There are prospects that the Malawi Parliament might look into the issue raised in a petition by two citizens Kawerama Sonjo and Eisenhower Mkaka that the Members consider urgently amending Section 57(2) of the Employment as they feared that recent Supreme Court of Appeals ruling invalidating the legality of Article 14 of the ILO Convention 158 which the Malawi Government ratified in October 1986 as part of our laws as stipulated on Section 211 (1) of the Constitution might have a sigh of relief if news that the Malawi Parliament will treat the matter with urgency, is anything to go by.
Sources privy to the matter revealed that the Petition will be on notice and order paper as early as next week meaning parliament has seen the urgency and they want amendment as quickly as possible,” disclosed a source privy to the matter.

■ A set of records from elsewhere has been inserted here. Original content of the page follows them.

Machine-learning estimates for real and hypothetical materials

melt-quenched amorphous Ga₁₂S₆₈Si₈Te₁₂ by an ML model of a learned potential -> density ρ 2.83 g cm⁻³
Ga₁₁Sc₃ [Immm] by ML-r2SCAN -> enthalpy of formation -0.35 eV/atom
AuHf [Pm-3m] by ML-r2SCAN -> room-temperature resistivity 31.1 uOhm cm
melt-quenched amorphous Ga₂₃Ge₁₈S₄₈Se₁₁ by ML-r²SCAN+D3 (remark: a learned potential made the glass) -> ΔEf -0.49 eV/atom
PaCsSb₂ [P-3m1] by ML-r²SCAN and r²SCAN+rVV10 -> static k value 18.1
BiPbTi₃ [C2/m], (11-1) facet by ML-r²SCAN+rVV10 -> surface energy per unit area 1.18 J/m2
LaScO3/NaNbO3 on SrTiO3(001) by an ML model of a dielectric-dependent hybrid + spin-orbit coupling (remark: this method failed a lab check) -> band offset VBM(first layer) − VBM(second layer) 0.15 eV
melt-quenched amorphous As₄₈Se₃₃Si₃Te₁₆ by ML-r²SCAN+D3 (remark: a learned potential made the glass) -> ΔEf 0.02 eV/atom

| Crystal | Method | Remark | Result |
|---|---|---|---|
| amorphous Si64Zn24Zr12 oxynitride with 38% N | ML-r2SCAN+rVV10 | a learned potential made the glass | density 3.55 g/cm³ |
| ScCa/HfSiO4 stack | ML-r2SCAN | a learned potential made the glass | unrelaxed work of separation 2.98 J/m² |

In the said ruling the Supreme Court of Malawi argued that it is an Act of Parliament that provides otherwise than the ratified Convention provides in respect of terminations of employment based on operational requirements of the undertaking in that by section 57(2) it has clearly left out the need for an employer to accord its employees the right to be heard in such instance.
The Court further argued that ILO Convention 158 lost its status as part of the Malawi Law when Parliament by Act No. 6 of 2000 decided to take some of its aspects on board the new employment law while leaving out parts including Articles 13 and 14 of the ILO Convention 158.
But Sonjo and Mkaka observe that the ruling will have an adverse, recurrent and pervasive effects on all employees in Malawi in that employees will be retrenched anyhow and without being consulted, citing operation requirement necessitating the same since the law, since the judgment does not expressly include this.